Writing for South Asia Defence and Strategic Studies, Debalina Chatterjee explains the Klashnikov culture in Pakistan:During the war, prices of the Kalashnikovs in Pakistan’s arms bazaar ranged from $1500 to $3000. This was when the demands for these weapons had exceeded the supply. However, as the Soviets had to withdraw in the late 1980s, the prices reached $700 and by the year 2000, these guns were available for just $300. The region of Baluchistan is reported to possess one gun per family and the city of Karachi has become home to more than one lakh small arms.”

Before Kalashnikov was introduced to the tribal region, the tribesmen used to have locally manufactured guns called Daraywall guns – made in Darra Adam Khel, a semi tribal area situated between Kohat and Peshawar.

“When Kalashnikov was adopted as “jewelry of the tribesmen” and heavy weapons were stored in each and every house, the state of tribal feuds also changed alarmingly,” say Pazeer Gul. “Where once light weapons were used to settle scores, people took to using heavy weapons against opponent tribes and whole tribes were forced to migrate to safer places after they started targeting each other.”

When the army announced military offensive in North Waziristan on June 15, 2014, people left all of their belongings including weapons behind. According to military sources, many hid their weapons in deep trenches dug inside their houses. Using metal detectors, the army combed the area for weapons and took away arms and ammunition. In absence of official data, it is hard to know the number of weapons confiscated but keeping in view proliferation of arms in the region, local tribesmen say the figure runs in hundreds of thousands.

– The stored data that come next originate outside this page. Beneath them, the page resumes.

Task: estimate the ML-DFT-r2SCAN result for the (110) facet of orthorhombic SrNb2O6 (space group #60) (from the bulk band edges).
Answer: ionization potential 7.28 eV

Q: What does ML-DFT-HSE06 give for the (100) surface of Sc2VF8 (space group C2/m) (from the bulk band edges)?
A: The ionization potential is 5.39 eV.

Q: What does ML-DFT-HSE06 give for the (114) facet of orthorhombic Be14Po3Te5Se6 (space group #47) (from the bulk band edges)?
A: The ionization potential is 5.29 eV.

Q: What does ML-DFT-HSE06 give for the (113) surface of Na2MgAl11AsO21 (space group C2/c) (from the bulk band edges)?
A: The ionization potential is 8.00 eV.

Task: estimate the ML-DFT-r2SCAN result for the (010) surface of C15H14BrN2O3V (space group Pc) (from the bulk band edges).
Answer: ionization potential 5.81 eV

Task: estimate the ML-DFT-r2SCAN result for the (100) surface of HgSbS2Br (space group C2/m) (from the bulk band edges).
Answer: ionization potential 6.03 eV

Q: What does ML-DFT-HSE06 give for the (201) facet of orthorhombic Nb2Ni3S8 (space group #55) (from the bulk band edges)?
A: The ionization potential is 6.03 eV.

Task: estimate the ML-DFT-r2SCAN result for the (100) facet of orthorhombic SrB4O7 (space group #31) (from the bulk band edges).
Answer: ionization potential 5.61 eV

Q: What does ML-DFT-r2SCAN give for the (001) facet of monoclinic KO3 (space group #14) (from the bulk band edges)?
A: The ionization potential is 5.27 eV.

Q: What does ML-DFT-HSE06 give for the (10-10) facet of trigonal ordered K1.5Na0.5PO3F (space group #164) (from the bulk band edges)?
A: The ionization potential is 5.70 eV.

Q: What does ML-DFT-r2SCAN give for the (01-1) surface of CsSrHf6N9 (space group P-1) (from the bulk band edges)?
A: The ionization potential is 3.16 eV.

Task: estimate the ML-DFT-HSE06 result for the (011) surface of K2PoO3 (space group P212121) (from the bulk band edges).
Answer: ionization potential 5.10 eV

Q: What does ML-r²SCAN+rVV10 give for the (011) facet of orthorhombic BaLuAgSe2S (space group #63) (from the bulk band edges)?
A: The ionization potential is 5.40 eV.

Task: estimate the ML-DFT-r2SCAN result for the (112) facet of tetragonal C2SN2 (space group #139) (from the bulk band edges).
Answer: ionization potential 6.90 eV

Q: What does ML-DFT-HSE06 give for the (110) surface of AgGaGe2O6 (space group C2/c) (from the bulk band edges)?
A: The ionization potential is 7.98 eV.

Task: estimate the ML-DFT-r2SCAN result for the (131) surface of SrSc2SiO6 (space group Cmc21) (from the bulk band edges).
Answer: ionization potential 6.46 eV

Task: estimate the ML-DFT-HSE06 result for the (100) facet of monoclinic Bi8Ga15IrO36 (space group #3) (from the bulk band edges).
Answer: ionization potential 5.35 eV

Task: estimate the ML-DFT-HSE06 result for the (110) facet of tetragonal Ag2MgSnS4 (space group #82) (from the bulk band edges).
Answer: ionization potential 6.83 eV

Task: estimate the ML-r²SCAN+rVV10 result for the (001) facet of orthorhombic Sc3CuSnS10 (space group #18) (from the bulk band edges).
Answer: ionization potential 6.11 eV

Q: What does ML-r²SCAN+rVV10 give for the (101) facet of orthorhombic Sr3GaP3 (space group #62) (from the bulk band edges)?
A: The ionization potential is 2.59 eV.

Task: estimate the ML-DFT-r2SCAN result for the (-112) surface of Sr2CaMoO6 (space group P-1) (from the bulk band edges).
Answer: ionization potential 6.26 eV

Q: What does ML-r²SCAN+rVV10 give for the (211) facet of orthorhombic BiScHfGeSe6 (space group #31) (from the bulk band edges)?
A: The ionization potential is 5.48 eV.

Q: What does ML-DFT-r2SCAN give for the (001) surface of CeHf2N4 (space group Pnma) (from the bulk band edges)?
A: The ionization potential is 4.51 eV.

Q: What does ML-DFT-HSE06 give for the (110) facet of monoclinic Ni2MgSiSe2S2 (space group #5) (from the bulk band edges)?
A: The ionization potential is 6.00 eV.

Q: What does ML-DFT-HSE06 give for the (001) facet of triclinic NaSc2V3P2O13 (space group #2) (from the bulk band edges)?
A: The ionization potential is 4.82 eV.

Task: estimate the ML-DFT-r2SCAN result for the (221) surface of HfTiMoO7 (space group Cmcm) (from the bulk band edges).
Answer: ionization potential 7.81 eV

Task: estimate the ML-r²SCAN+rVV10 result for the (10-10) facet of trigonal SrPb2TeSe2 (space group #164) (from the bulk band edges).
Answer: ionization potential 4.63 eV

Task: estimate the ML-r²SCAN+rVV10 result for the (101) facet of tetragonal PrTeBr (space group #129) (from the bulk band edges) (remark: 4f levels left out).
Answer: ionization potential 5.70 eV

Task: estimate the ML-r²SCAN+rVV10 result for the (-112) facet of triclinic ordered GeSe0.75Te0.25 (space group #2) (from the bulk band edges).
Answer: ionization potential 4.98 eV

Q: What does ML-DFT-HSE06 give for the (100) facet of monoclinic Bi3In5O12 (space group #12) (from the bulk band edges)?
A: The ionization potential is 6.17 eV.

Task: estimate the ML-DFT-HSE06 result for the (10-14) surface of La2AcFeO6 (space group R-3) (from the bulk band edges).
Answer: ionization potential 5.89 eV

Task: estimate the ML-DFT-HSE06 result for the (111) surface of MnAsO4·H2O (space group C2/c) (from the bulk band edges).
Answer: ionization potential 8.97 eV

When repatriation started earlier this year, people came back to a totally different environment. There is not a single person seen with weapon on his body or inside the house in the entire agency.

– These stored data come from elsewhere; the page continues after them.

Q: What does ML-r2SCAN meta-GGA give for MoCr$_2$MnAl$_2$ [No. 99]?
A: The absorptive part of the interband relative permittivity at 2 eV is 26.

Q: What does ML-r2SCAN meta-GGA give for Zn$_6$NiCN [No. 164]?
A: The absorptive part of the interband relative permittivity at 2 eV is 16.

Q: What does ML-r2SCAN meta-GGA give for ReB$_2$ [No. 194]?
A: The absorptive part of the interband relative permittivity at 2 eV is 7.

Task: estimate the ML-r2SCAN meta-GGA result for Zn$_5$Ga$_3$ [No. 119].
Answer: absorptive part of the interband relative permittivity at 2 eV 19

Q: What does ML-r²SCAN+rVV10 give for Ba3Mg [Cmcm]?
A: The absorptive part of the interband relative permittivity at 2 eV is 8.

Q: What does ML-r2SCAN meta-GGA give for ZrCu$_7$ [No. 225]?
A: The absorptive part of the interband relative permittivity at 2 eV is 22.

Task: estimate the ML-r2SCAN meta-GGA result for La$_3$IrPd$_2$ [No. 65].
Answer: absorptive part of the interband relative permittivity at 2 eV 21

Q: What does ML-r2SCAN meta-GGA give for NbTc$_2$Ni$_9$ [No. 123]?
A: The absorptive part of the interband relative permittivity at 2 eV is 39.

Q: What does ML-r2SCAN meta-GGA give for CaRh$_3$SnMg [No. 187]?
A: The absorptive part of the interband relative permittivity at 2 eV is 16.

Q: What does ML-r2SCAN meta-GGA give for Ba$_2$Pt$_3$FeSn$_4$ [No. 107]?
A: The absorptive part of the interband relative permittivity at 2 eV is 14.

Q: What does ML-r2SCAN meta-GGA give for Ta$_6$WRu$_5$ [No. 71]?
A: The absorptive part of the interband relative permittivity at 2 eV is 28.

Q: What does ML-r2SCAN meta-GGA give for WSnAl [P3m1]?
A: The absorptive part of the interband relative permittivity at 2 eV is 16.

Task: estimate the ML-r2SCAN meta-GGA result for Hf3TiRu2 [P4/mmm].
Answer: absorptive part of the interband relative permittivity at 2 eV 23

Q: What does ML-r2SCAN meta-GGA give for La$_6$Zn$_7$CuPd$_2$ [No. 191]?
A: The absorptive part of the interband relative permittivity at 2 eV is 16.

Task: estimate the ML-r2SCAN meta-GGA result for SrIn$_2$Al$_2$ [No. 139].
Answer: absorptive part of the interband relative permittivity at 2 eV 31

Q: What does ML-r2SCAN meta-GGA give for Y8Sn2In [C2/m]?
A: The absorptive part of the interband relative permittivity at 2 eV is 16.

Task: estimate the ML-r2SCAN meta-GGA result for Y$_{12}$CuBi$_2$SeS$_8$ [No. 55].
Answer: absorptive part of the interband relative permittivity at 2 eV 6.1

Task: estimate the ML-r2SCAN meta-GGA result for CaY$_7$Al$_5$ [No. 44].
Answer: absorptive part of the interband relative permittivity at 2 eV 18

Q: What does ML-r2SCAN meta-GGA give for LaPd$_4$Zn$_6$ [No. 187]?
A: The absorptive part of the interband relative permittivity at 2 eV is 12.

Q: What does ML-r²SCAN+rVV10 give for TaS$_3$ [No. 11]?
A: The absorptive part of the interband relative permittivity at 2 eV is 5.7.

Q: What does ML-r2SCAN meta-GGA give for PrAgGe [No. 189]?
A: The absorptive part of the interband relative permittivity at 2 eV is 20.

Task: estimate the ML-r2SCAN meta-GGA result for SnGe$_5$SbAs$_3$ [No. 187].
Answer: absorptive part of the interband relative permittivity at 2 eV 17

Task: estimate the ML-r2SCAN meta-GGA result for Ag$_3$Au$_4$In [No. 139].
Answer: absorptive part of the interband relative permittivity at 2 eV 5.1

Task: estimate the ML-r2SCAN meta-GGA result for Al$_4$SiSn$_{21}$Br$_2$ [No. 71].
Answer: absorptive part of the interband relative permittivity at 2 eV 20

Task: estimate the ML-r2SCAN meta-GGA result for UIrGa$_5$ [No. 123].
Answer: absorptive part of the interband relative permittivity at 2 eV 21

Task: estimate the ML-r2SCAN meta-GGA result for WNi9Ge2 [P4/mmm].
Answer: absorptive part of the interband relative permittivity at 2 eV 29

Task: estimate the ML-r2SCAN meta-GGA result for BaZn2P2 [I4/mmm].
Answer: absorptive part of the interband relative permittivity at 2 eV 3.7

Q: What does ML-r2SCAN meta-GGA give for Ta$_4$MnNb$_7$Ir$_6$Ru$_6$ [No. 115]?
A: The absorptive part of the interband relative permittivity at 2 eV is 29.

Task: estimate the ML-r2SCAN meta-GGA result for Zr$_2$Co$_2$Cu$_2$InAl [No. 115].
Answer: absorptive part of the interband relative permittivity at 2 eV 16

Q: What does ML-r2SCAN meta-GGA give for Mg$_2$In$_9$Cu$_6$Ni$_2$ [No. 123]?
A: The absorptive part of the interband relative permittivity at 2 eV is 22.

Task: estimate the ML-r2SCAN meta-GGA result for Sr7Al12Ga4AgAu16 [P-4m2].
Answer: absorptive part of the interband relative permittivity at 2 eV 14

Task: estimate the ML-r2SCAN meta-GGA result for La$_2$Pd$_5$Ge [No. 107].
Answer: absorptive part of the interband relative permittivity at 2 eV 16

Machine-learning estimates for known or invented materials (not first-principles results)

With ML-r2SCAN+rVV10 with HSE06 band edges, we obtain for a film of hexagonal Ti(10-10) on cubic TlBr(110), coincidence cell 2 (remark: this method failed a lab check) an n-type barrier height of 0.00 eV. Calculations on a CaTiO<sub>3</sub>/YAlO<sub>3</sub> heterostructure on a (001) BiScO<sub>3</sub> substrate with an ML model of a dielectric-dependent hybrid+SOC (remark: this method failed a lab check) yield a hole barrier from the first layer into the second layer of 0.36 eV. With ML-r2SCAN with HSE06's shift, we obtain for amorphous Si<sub>0.82</sub>Y<sub>0.11</sub>Pb<sub>0.07</sub>O<sub>1.434</sub>N<sub>0.294</sub> (remark: a learned potential made the glass; this method failed a lab check) a predicted Tauc-plot optical bandgap of 5.02 eV. Calculations on the (10-10) surface of ScHf3Ti2 (P-62m) with ML-GGA-PBEsol yield a surface energy of 1.93 J m-2. Calculations on YIr/In<sub>2</sub>AsP(001) with ML-r²SCAN yield an interfacial energy per unit area (γ<sub>int</sub>) of -0.48 J m-2. Calculations on Au<sub>3</sub>Cu/Ge(110) with ML-r²SCAN yield an interfacial energy per unit area (γ<sub>int</sub>) of 0.59 J m-2. Calculations on a film of tetragonal ZrH<sub>2</sub>(101) on hexagonal perovskite Ba<sub>5</sub>Ta<sub>4</sub>O<sub>15</sub>(0001) with ML-r2SCAN+rVV10 with HSE06 band edges (remark: this method failed a lab check) yield an n-type barrier height of 0.39 eV. Calculations on orthorhombic Pa<sub>2</sub>Ce<sub>4</sub>Cs<sub>4</sub>P<sub>4</sub>S<sub>21</sub> (P2<sub>1</sub>2<sub>1</sub>2<sub>1</sub>) with ML-r2SCAN+rVV10 yield a CBM effective mass of 31 m_e. Calculations on the neutral silicon vacancy in β-quartz silicon(IV) oxide (Si-rich) with ML-r²SCAN yield a defect formation enthalpy ΔH<sub>f</sub> of 15.37 eV. With ML-r2SCAN+rVV10, we obtain for triclinic CaLa<sub>3</sub>O<sub>3</sub>(OH)<sub>5</sub>·H<sub>2</sub>O (0 0 1) (P-1) (from the bulk band edges) an ionisation energy of 5.01 eV. With ML-r²SCAN, we obtain for orthorhombic Pd<sub>5</sub>InHf<sub>7</sub> (Cmmm) a predicted energy band gap of 0.00 eV. Calculations on amorphous Ta78Mg19S3 oxide with ML-r²SCAN (remark: a learned potential made the glass) yield a static dielectric constant of 17.0. With ML-r2SCAN+rVV10 with HSE06 band edges, we obtain for Fm-3m Co2MnSi(110) on P63/mmc YCuO2(11-20), fit 3 (remark: this method failed a lab check) an n-type barrier height of 2.14 eV. Calculations on As on Te's site in As2Te3 (P21/c) with ML-HSE (remark: further charges may be stable) yield a (0/1-) thermodynamic transition level above the valence band edge of 0.28 eV. With ML-r2SCAN+rVV10, we obtain for Li5Ti7Os6 (P4/mmm) a predicted energy band gap of 0.00 eV. With ML-r2SCAN+rVV10 with HSE06 band edges, we obtain for a film of hexagonal Hf(0001) on hexagonal InP(0001) (remark: this method failed a lab check) an n-type barrier height of 0.31 eV. With ML-r²SCAN, we obtain for Zr<sub>3</sub>Y/a-Al<sub>2</sub>O<sub>3</sub> (remark: a learned potential made the glass) an ideal work of separation with unrelaxed surfaces of 3.60 J m-2. Calculations on orthorhombic AlInCaO<sub>4</sub> (1 3 0) (Cmcm) (from the bulk band edges) with ML-HSE yield an ionisation energy of 6.41 eV. With ML-HSE06+SOC, we obtain for a GaAs/In<sub>0.5</sub>Al<sub>0.125</sub>Ga<sub>0.375</sub>As<sub>0.8125</sub>P<sub>0.1875</sub> heterostructure on a (001) InP substrate (remark: this method failed a lab check) an electron barrier from the first layer into the second layer of -0.02 eV. Calculations on a K(110) coating on rutile-type SnO<sub>2</sub>(110) with ML-r2SCAN+rVV10 with HSE06 band edges yield an n-type barrier height of -0.73 eV. With ML-r²SCAN, we obtain for amorphous SiO2/HfO2 with an oxide layer of 50% Li and 50% Sr (remark: a learned potential made the glass; this method failed a lab check; the HfO2 is largely crystalline) a gate threshold voltage shift of -1.048 V. With ML-RPBE, we obtain for monoclinic InSi<sub>2</sub>Bi<sub>3</sub>CO<sub>12</sub> (1 1 -2) (C2/c) a RPBE adsorption energy of H of -0.14 eV. Calculations on a native oxygen interstitial in orthorhombic yttrium dioxycarbonate (Ama2) (in the growth that favours it most) with ML-r2SCAN with HSE06 band edges (remark: further charges may be stable) yield a formation energy with the Fermi level at midgap of 0.96 eV. With ML-HSE, we obtain for Ag3AsO4 (P-43n) an ε<sub>inf</sub> of 4.06.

“Due to the arms culture, we have long lived in a hell,” said Hameed Khan, a local of NWA. “We have so many orphans and widows in our area due to feuds and gun violence. This is not the age of arms. We must focus on educating our next generation.”

Before the operation, people used to enjoy festive firing in the air on the occasion of marriages, circumcisions and Eid celebrations. Many valuable lives were lost to this trend that had become something of a local custom, with the killers often going unidentified and unpunished when bullets falling from the sky killed someone.

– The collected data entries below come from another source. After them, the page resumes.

Task: estimate the ML-r2SCAN+rVV10 with HSE06 band edges result for the CuPd (110)/AlN (11−20) (wurtzite type) interface.
Answer: electron Schottky barrier 3.30 eV

Task: estimate the ML-r2SCAN+rVV10 with HSE06 band edges result for the Bi (0001)/NaF (001) (rock salt type) interface.
Answer: electron Schottky barrier 4.43 eV

Task: estimate the ML-r2SCAN+rVV10 with HSE06 band edges result for the Os (0001)/Ta2O5 (111) (B-type pentoxide type) interface.
Answer: electron Schottky barrier 1.37 eV

Task: estimate the ML-r2SCAN+rVV10 with HSE06 band edges result for the Au (001)/Y2O3 (110) (bixbyite type) interface.
Answer: electron Schottky barrier 3.16 eV

Task: estimate the ML-r2SCAN+rVV10 with HSE06 band edges result for the Ta (110)/Li3PO4 (110) (lithiophosphate type) interface.
Answer: electron Schottky barrier 3.61 eV

Q: What does ML-r2SCAN+rVV10 with HSE06 band edges give for AgMg(110) on MgSiN2(100) (β-NaFeO2 structure)?
A: The electron Schottky barrier is 3.09 eV.

Task: estimate the ML-r2SCAN+rVV10 with HSE06 band edges result for the Al (001)/KTaO3 (110) (cubic perovskite type) interface.
Answer: electron Schottky barrier -0.55 eV

Q: What does ML-r2SCAN+rVV10 with HSE06 band edges give for the Os (0001)/MgTiO3 (10−14) (ilmenite type) interface?
A: The electron Schottky barrier is 1.38 eV.

Task: estimate the ML-r2SCAN+rVV10 with HSE06 band edges result for the Ti (0001)/WO3 (001) (monoclinic tungsten trioxide type) interface.
Answer: electron Schottky barrier 0.05 eV

Q: What does ML-r2SCAN+rVV10 with HSE06 band edges give for the Ni (001)/PbF2 (111) (fluorite type) interface?
A: The electron Schottky barrier is 2.37 eV.

Q: What does ML-r2SCAN+rVV10 with HSE06 band edges give for the Sn (100)/GeO2 (0001) (quartz structure) interface?
A: The electron Schottky barrier is 0.28 eV.

Q: What does ML-r2SCAN+rVV10 with HSE06 band edges give for Cu3Au(111) on MgO(001) (rock salt structure)?
A: The electron Schottky barrier is 3.89 eV.

Task: estimate the ML-r2SCAN+rVV10 with HSE06 band edges result for the Cu (001)/Na2O (110) (antifluorite type) interface.
Answer: electron Schottky barrier 0.82 eV

Task: estimate the ML-r2SCAN+rVV10 with HSE06 band edges result for the Ni (001)/KMgF3 (110) (cubic perovskite type) interface.
Answer: electron Schottky barrier 3.38 eV

Q: What does ML-r2SCAN+rVV10 with HSE06 band edges give for the Au (001)/CaMoO4 (112) (scheelite type) interface?
A: The electron Schottky barrier is 1.25 eV.

Q: What does ML-r2SCAN+rVV10 with HSE06 band edges give for the Hf (0001)/LaPO4 (010) (monazite type) interface?
A: The electron Schottky barrier is 2.64 eV.

Task: estimate the ML-r2SCAN+rVV10 with HSE06 band edges result for the Rh (001)/LaScO3 (001) (orthorhombic perovskite type) interface.
Answer: electron Schottky barrier 2.72 eV

Task: estimate the ML-r2SCAN+rVV10 with HSE06 band edges result for the Nb (110)/BeO (11−20) (wurtzite type) interface.
Answer: electron Schottky barrier 4.72 eV

Q: What does ML-r2SCAN+rVV10 with HSE06 band edges give for the Sb (0001)/YF3 (010) (β-YF3 type) interface?
A: The electron Schottky barrier is 3.97 eV.

Task: estimate the ML-r2SCAN+rVV10 with HSE06 band edges result for the Sn (100)/MgCO3 (10−14) (calcite type) interface.
Answer: electron Schottky barrier 2.70 eV

Task: estimate the ML-r2SCAN+rVV10 with HSE06 band edges result for the Ca (111)/Sn-terminated CaSnO3 (010) (orthorhombic perovskite type) interface.
Answer: electron Schottky barrier 0.27 eV

Task: estimate the ML-r2SCAN+rVV10 with HSE06 band edges result for Ir(001) on YTaO4(−111) (M′-fergusonite structure).
Answer: electron Schottky barrier 2.42 eV

Task: estimate the ML-r2SCAN+rVV10 with HSE06 band edges result for the Ni (111)/InTaO4 (−111) (wolframite type) interface.
Answer: electron Schottky barrier 2.11 eV

Task: estimate the ML-r2SCAN+rVV10 with HSE06 band edges result for the W (110)/Zr-terminated CaZrO3 (010) (orthorhombic perovskite type) interface.
Answer: electron Schottky barrier 1.89 eV

Q: What does ML-r2SCAN+rVV10 with HSE06 band edges give for the Ru (0001)/GaN (10−10) (wurtzite type) interface?
A: The electron Schottky barrier is 1.47 eV.

Task: estimate the ML-r2SCAN+rVV10 with HSE06 band edges result for the Rh (001)/AlN (11−20) (wurtzite type) interface.
Answer: electron Schottky barrier 3.32 eV

Q: What does ML-r2SCAN+rVV10 with HSE06 band edges give for the CuZn (110)/Si2N2O (110) (sinoite type) interface?
A: The electron Schottky barrier is 4.17 eV.

Task: estimate the ML-r2SCAN+rVV10 with HSE06 band edges result for the Fe (110)/KMgF3 (110) (cubic perovskite type) interface.
Answer: electron Schottky barrier 3.24 eV

Q: What does ML-r2SCAN+rVV10 with HSE06 band edges give for the Ta (110)/InTaO4 (−111) (wolframite type) interface?
A: The electron Schottky barrier is 1.42 eV.

Task: estimate the ML-r2SCAN+rVV10 with HSE06 band edges result for the CoAl (110)/PbF2 (111) (fluorite type) interface.
Answer: electron Schottky barrier 2.24 eV

Task: estimate the ML-r2SCAN+rVV10 with HSE06 band edges result for the Rh (001)/LaInO3 (100) (orthorhombic perovskite type) interface.
Answer: electron Schottky barrier 1.72 eV

Task: estimate the ML-r2SCAN+rVV10 with HSE06 band edges result for the TiN (001)/SrMoO4 (112) (scheelite type) interface.
Answer: electron Schottky barrier 0.49 eV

“If we get rid of the curse of aerial firing, I think it would be a great achievement,” said Sharifullah Khan Dawar, a resident of NWA who works as Director Audit for Fata.

However, local tribesmen expressed concern that there might be tribes with weapons in their possession still, creating an imbalance of power in a tribal society and making others vulnerable.

“I fear this state of partial deweaponisation will create severe imbalance of power in the area,” says Abdul Qayum Khan, a local of NWA. “In absence of proper laws and law enforcing agencies in the tribal region, one cannot guaranty peace.”

Irfan Burki, a youth from South Waziristan favors deweaponisation but insists it must be for all, without any discrimination.

“You have to disarm all across the board or weaponise all to ensure balance of power as was before the operation,” Burki suggests, adding that in a place like the tribal region, selective deweaponisation will have serious implications for the inhabitants.

“It is not fair to give arms to maliks and influential people while leaving the common man without any protection,” said Burki.